August 6, 2019
I am on the campus of Bluffton University in Buffton, Ohio. This campus is under siege by the Boston Crusaders whose ranks are spread out among the many fine campus halls under the welcome shade trees. The sopranos are in one quad, the baritone in another. Tubas are in a field behind the stadium and the mellophones are somewhere. The percussion battery and pit are on the stadium field, tirelessly working on their challenging musical book. This is crunch time with two days of rehearsal at this temporary sanctuary in the middle of the vast cornfields of western Ohio before the DCI World Championship in Indianapolis. Being the groupie that I have become and since I have no better place to kill time, I have hooked my wagon on with them again. The corps arrived last night after the show in Akron. I took respite at the Hampton, taking the time this morning to work on my blog posts. On the way here to Bluffton this afternoon, I discovered a five-star laundry mat in Madison, Ohio where I washed a weeks worth of clothes that I retrieved from the cargo box on top of the Silver Bullet, my Volvo wagon.
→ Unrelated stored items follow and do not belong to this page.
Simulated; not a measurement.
{"formula": "Ba2Cu3O5", "space_group": "Cmmm", "property": "band gap", "method": {"name": "HSE06, without phonons or spin–orbit coupling", "program": "dft", "known_error": "In our tests on nine magnetic oxides of copper, HSE06's gap was always wider than the measured one, by 1.4 eV on average."}, "notes": ["Whether the gap is direct is judged in the zone of the magnetic cell, which is twice as large as the crystal's primitive cell and folds its bands.", "The remaining notes are on the crystal's structure and ground state.", "r²SCAN can choose the wrong magnetic order, or give one to a crystal that really has none."], "caution": "The crystal's structure or ground state is in some doubt; see the notes after the results.", "values": {"band_gap_eV": 2.38, "gap_type": "indirect", "least_direct_gap_eV": 2.97, "sizes_of_the_largest_moments_within_atomic_spheres_μB": {"Cu": 0.66}}, "structure": {"cell": {"a": 3.975, "b": 19.5, "c": 3.856}, "sites": [["Ba", "4i", 0, 0.1032, 0], ["Cu", "2c", 0.5, 0, 0.5], ["Cu", "4j", 0, 0.3017, 0.5], ["O", "2d", 0, 0, 0.5], ["O", "4j", 0, 0.2054, 0.5], ["O", "4j", 0, 0.3999, 0.5]], "relaxed_in": "r²SCAN", "starting_structure": "a calculated one from the Alexandria database"}, "ground_state": {"method": "r²SCAN", "program": "dft", "energy_above_hull_meV_per_atom": 29, "band_gap_eV": 0.56, "magnetic_order": "antiferromagnetic"}, "notes_on_the_results": {"notes": ["The remaining notes are on the crystal's structure and ground state.", "Learned potentials relaxed some other structures of this formula and put them higher, and DFT didn't calculate them, so one may still be lower."]}, "run_times": {"this_property": ["HSE06 single point with band energies (20 atoms, 30 k-points, bands at 6 k-points, spin-polarised): 59 s on 16 vCPUs (AMD EPYC)."]}}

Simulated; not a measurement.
{"formula": "C2H2BrN3", "space_group": "Pbca", "property": "band gap", "method": {"name": "HSE06, without phonons or spin–orbit coupling, but for the values that name the coupling", "program": "dft", "known_error": "In our tests on crystals of molecules or rare-gas atoms, HSE06's gap was 2 to 4.6 eV narrower than our G₀W₀'s and 3.8 narrower than one measured band gap, though 0.3 above one edge of absorption."}, "values": {"band_gap_eV": 5.9, "gap_type": "direct", "valence_top_at": "Γ", "conduction_bottom_at": "Γ", "least_direct_gap_eV": 5.9, "band_gap_with_spin_orbit_eV": 5.89}, "structure": {"cell": {"a": 7.872, "b": 9.873, "c": 10.443}, "sites": [["C", "8c", 0.1398, 0.1027, 0.3858], ["C", "8c", 0.2206, 0.5471, 0.5478], ["H", "8c", 0.1503, 0.5469, 0.6365], ["H", "8c", 0.2446, 0.1667, 1.0025], ["N", "8c", 0.1422, 0.5306, 0.8788], ["N", "8c", 0.2221, 0.1565, 0.4871], ["N", "8c", 0.2335, 0.564, 0.9843], ["Br", "8c", 0.0312, 0.2107, 0.2643]], "relaxed_in": "r²SCAN+rVV10", "starting_structure": "a measured one from the Crystallography Open Database"}, "ground_state": {"method": "r²SCAN+rVV10", "program": "dft", "energy_above_hull_meV_per_atom": 294, "band_gap_eV": 4.92, "magnetic_order": "none"}, "notes_on_the_results": {"notes": ["The gap with spin–orbit coupling is HSE06's, less the 0.01 eV that the coupling takes from the gap in r²SCAN on this structure.", "The remaining notes are on the crystal's structure and ground state.", "Its volume ends 6% smaller than in the measured structure from which it began. The calculation leaves out thermal and zero-point expansion."]}, "run_times": {"this_property": ["HSE06 single point with band energies (64 atoms, 8 k-points, bands at 4 k-points): 32 s on 32 vCPUs (Intel Xeon).", "r²SCAN single point, 2 runs (64 atoms): 17 s (3×3×3 k-mesh) and 28 s (54 k-points) on 16 vCPUs (Intel Xeon).", "r²SCAN single point with band energies, 2 runs (64 atoms, 3×3×3 k-mesh): 16 s (bands at 4 k-points) and 57 s (bands at 47 k-points) on 16 vCPUs (Intel Xeon).", "r²SCAN+SOC single point with band energies (64 atoms, 3×3×3 k-mesh, with a search for the band edges over many further k-points): 66 s on 16 vCPUs (Intel Xeon).", "Together these used 66 vCPU-minutes.", "Of these, the runs added for a study of the band edges with spin–orbit coupling (methods run: r²SCAN, r²SCAN+SOC) used 49 vCPU-minutes.", "A calculation may also rest on runs that weren't added for it."]}}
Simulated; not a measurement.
{"formula": "Ir2CrGe", "space_group": "I4/mmm", "property": "altermagnetism and spin splitting", "method": {"name": "r²SCAN", "program": "dft", "known_error": "Its classing of a given order agreed with a second analysis for all 137 antiferromagnets in our tests, so it is as sure as the calculated order and structure."}, "notes": ["The values leave out spin–orbit coupling.", "The remaining notes are on the crystal's structure and ground state.", "r²SCAN puts the magnetic metals Cr, Fe and Co too low in energy beside many of their compounds, so one that has been made can seem unstable, most of all where that element is among its competing phases.", "r²SCAN can give a metal moments that are too large, or that the real one lacks, and can choose the wrong order."], "values": {"is_altermagnet": false, "largest_spin_moment_within_a_sphere_μB": 2.67}, "structure": {"cell": {"a": 3.943, "c": 7.12}, "sites": [["Ir", "4d", 0, 0.5, 0.25], ["Cr", "2a", 0, 0, 0], ["Ge", "2b", 0, 0, 0.5]], "relaxed_in": "r²SCAN", "starting_structure": "a calculated one from the Alexandria database"}, "ground_state": {"method": "r²SCAN", "program": "dft", "energy_above_hull_meV_per_atom": 12, "magnetic_order": "antiferromagnetic"}, "notes_on_the_results": {"notes": ["In the calculated order, spins are parallel out to 3.94 Å, and opposed in all of the Cr–Cr pairs at 4.52 Å and in none at 5.58 Å. The real crystal's pattern can be another.", "It isn't an altermagnet, since a translation takes one spin's atoms to the other's, which makes the two spins' bands the same at every k-point. None of the orders that were searched is one."]}}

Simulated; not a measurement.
{"formula": "CaLaY2", "space_group": "R3m", "property": "a calculation that gave no result", "of": {"calculation": "magnetocrystalline anisotropy", "settings": {"functional": "r2SCAN", "self-consistent": false}}, "method": {"name": "magnetocrystalline anisotropy, for the crystal as relaxed in r²SCAN", "program": "dft"}, "notes": ["The remaining notes are on the crystal's structure and ground state.", "r²SCAN can give a metal moments that are too large, or that the real one lacks, and can choose the wrong order."], "structure": {"cell": {"a": 3.722, "c": 36.829}, "sites": [["Ca", "3a", 0, 0, 0], ["La", "3a", 0, 0, 0.1661], ["Y", "3a", 0, 0, 0.5795], ["Y", "3a", 0, 0, 0.7528]], "relaxed_in": "r²SCAN", "starting_structure": "a calculated one from the Alexandria database"}, "ground_state": {"method": "r²SCAN", "program": "dft", "energy_above_hull_meV_per_atom": 57, "magnetic_order": "ferrimagnetic"}, "notes_on_the_results": {"notes": ["The anisotropy is not settled, since the spins' response to spin–orbit coupling could not be solved."]}, "run_times": {"this_calculation": ["r²SCAN single point with force-theorem magnetic anisotropy, stopped by an error (4 atoms, 256 k-points, spin-polarised): 82 s on 16 vCPUs (AMD EPYC)."]}}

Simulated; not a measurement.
{"formula": "La2IrGe3", "space_group": "P6/mmm", "property": "Mössbauer parameters", "of": {"nucleus": "193Ir"}, "method": {"name": "r²SCAN", "program": "our DFT code", "known_error": "In our tests its isomer shifts missed 7 measured ones by 0.12 mm/s on average, of a range of 2.5, but none was in an alloy."}, "notes": ["The parameters are for atoms at rest. They are calculated with harder PAW data than usual. Velocities are for the γ ray of 73 keV. The splitting has the sign of eQVzz, for the ground level's tabulated quadrupole moment Q of +751 mb (Stone, IAEA, INDC(NDS)-0833, 2021).", "The isomer shift is against Ir metal, from the density at the nucleus by a straight line that is fitted to the measured shifts of 7 sites. So few sites make the known error itself unsure, and five of them are complex ions, which we calculated in salts of our own choice. We have compared this nucleus's splitting with measurement in only one oxide, where they agreed.", "Spin–orbit coupling is left out, which can move the gradients at and beside Ir. In our tests it moved some heavy elements' by next to nothing, and Bi's in Bi₂Se₃ by over half.", "In our repeats, our DFT code's and VASP's largest splittings of this nucleus differed by over a quarter in 8 of 34 crystals.", "The line was fitted to shifts from −2.26 to +0.26 mm/s, so one outside that range may be further off."], "caution": "The crystal's structure or ground state is in some doubt; see the notes after the results.", "values": {"sites": {"Ir": {"isomer_shift_mm_per_s": 0.34}}}, "structure": {"cell": {"a": 8.548, "c": 4.355}, "sites": [["La", "1a", 0, 0, 0], ["La", "3f", 0.5, 0, 0], ["Ir", "2d", "1/3", "2/3", 0.5], ["Ge", "6m", 0.1688, 0.3376, 0.5]], "relaxed_in": "r²SCAN", "starting_structure": "a guess, made by putting other elements into another crystal's structure, and relaxing or resizing it with learned potentials"}, "ground_state": {"method": "r²SCAN", "program": "our DFT code", "energy_above_hull_meV_per_atom": 0, "magnetic_order": "none"}, "notes_on_the_results": {"notes": ["By Löwdin's projections, Ir's d orbitals hold 8.15 electrons, and dxy + dx²−y² − (dxz + dyz)/2 − dz² is −0.15, with z along the axis of Vzz. These counts move charge from anions to cations, so they compare only between sites with like neighbours, and to about 0.03 electron. A positive imbalance makes Vzz more positive, but uneven p orbitals, which aren't counted, often outweigh it.", "The remaining notes are on the crystal's structure and ground state.", "Learned potentials relaxed some other structures of this formula and put them higher, and DFT didn't calculate them, so one may still be lower."]}, "run_times": {"this_property": ["Our DFT code, r²SCAN single point with electric field gradients (12 atoms, 960 k-points, 800 eV cutoff): 38 s on 16 vCPUs (AMD EPYC).", "Our DFT code, r²SCAN single point with electric field gradients (12 atoms, 432 k-points, 800 eV cutoff): 71 s on 4 vCPUs (AMD EPYC).", "Our DFT code, r²SCAN single point (12 atoms, 432 k-points): 30 s on 4 vCPUs (AMD EPYC).", "Together these used 17 vCPU-minutes."]}}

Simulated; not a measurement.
{"formula": "La5Ni2As", "space_group": "I4/mcm", "property": "Bader charges", "method": {"name": "r²SCAN, with Bader's analysis of the density", "program": "our DFT code", "known_error": "In our tests on over 100 crystals, our DFT code's and VASP's mean charges of an element differed by 0.01 e in the median, and by about 0.3 e at most, in perchlorates, where our DFT code's match a calculation with all the electrons."}, "notes": ["Sites are numbered by element in the order of the structure's list, and are given only where an element's atoms differ by 0.05 e or more.", "A Bader charge is not an oxidation state: in a salt it's usually smaller, and in an alloy it also counts how the atoms share the space.", "Our own script averages the atoms' charges, and gives any maximum of the density on a bond between two like atoms of a non-metal or metalloid to those atoms.", "Electrons between the atoms, as in an electride, count as an atom's unless the density has a maximum there."], "structure": {"cell": {"a": 8.076, "c": 13.015}, "sites": [["La", "4c", 0, 0, 0], ["La", "16l", 0.1597, 0.6597, 0.1406], ["Ni", "8h", 0.3757, 0.8757, 0], ["As", "4a", 0, 0, 0.25]], "relaxed_in": "r²SCAN", "starting_structure": "a guess, made by putting other elements into a structure that a learned potential had relaxed, and scaling its cell"}, "values": {"mean_charges_e": {"La": 0.98, "Ni": -1.53, "As": -1.81}, "charges_of_unlike_sites_e": {"La1": 1.02, "La2": 0.96}, "mean_basin_volumes_Å3": {"La": 26.0, "Ni": 24.3, "As": 33.5}}, "ground_state": {"method": "r²SCAN", "program": "our DFT code", "energy_above_hull_meV_per_atom": 75, "magnetic_order": "none"}, "run_times": {"this_property": ["Our DFT code, r²SCAN single point with Bader charges (16 atoms, 200 k-points): 73 s on 4 vCPUs (Intel Xeon)."]}}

Yay, clean clothes again!
The Tour of Champions in Akron did not disappoint. Once again, I was blessed with a perfect night for outdoor drum corps. The stadium was larger than the Tiger Stadium in Massillon with most of the seats filled. I met a father and son who were very happy to purchase my extra tickets and we all enjoyed the fusillade of one fine drum corps after another in the best seats in the house at row 1 of the middle section, between the 45s. Having been in the stands at several shows so far talking with fellow fans, I have heard a consistent din about the impact of electronics such as mic’ing of individuals as well as blanketing the sideline with mics to pick up the field sound and pushing it through the sound system. And, the amount of the music coming from the sound systems compared to live performers on the field. Some would ask, to what extent is this faking it if 30% of the audio entertainment that the fan experiences is pre-recorded. When I hear a soloist sing, I look for that person only to realize that those pipes were recorded long ago. When I hear a live horn soloist on the field, I am constantly looking around to make visual contact, much to my frustration sometimes not actually locating that person. Are the corps hearing what I am hearing from the audience? Many have groused that the electronics steps on the live performers and is annoying when it overwhelms them. Will this cycle through and get dialed back so once again we judge the show based on the musical skill of those on the field, or has this train left the station? I have mixed feelings about it like the variety of opinions that I have heard. I will be in the sound-zone in Indianapolis at a low stadium row 15. I expect to be more assaulted by the woofers and tweeters than the natural wind of the members.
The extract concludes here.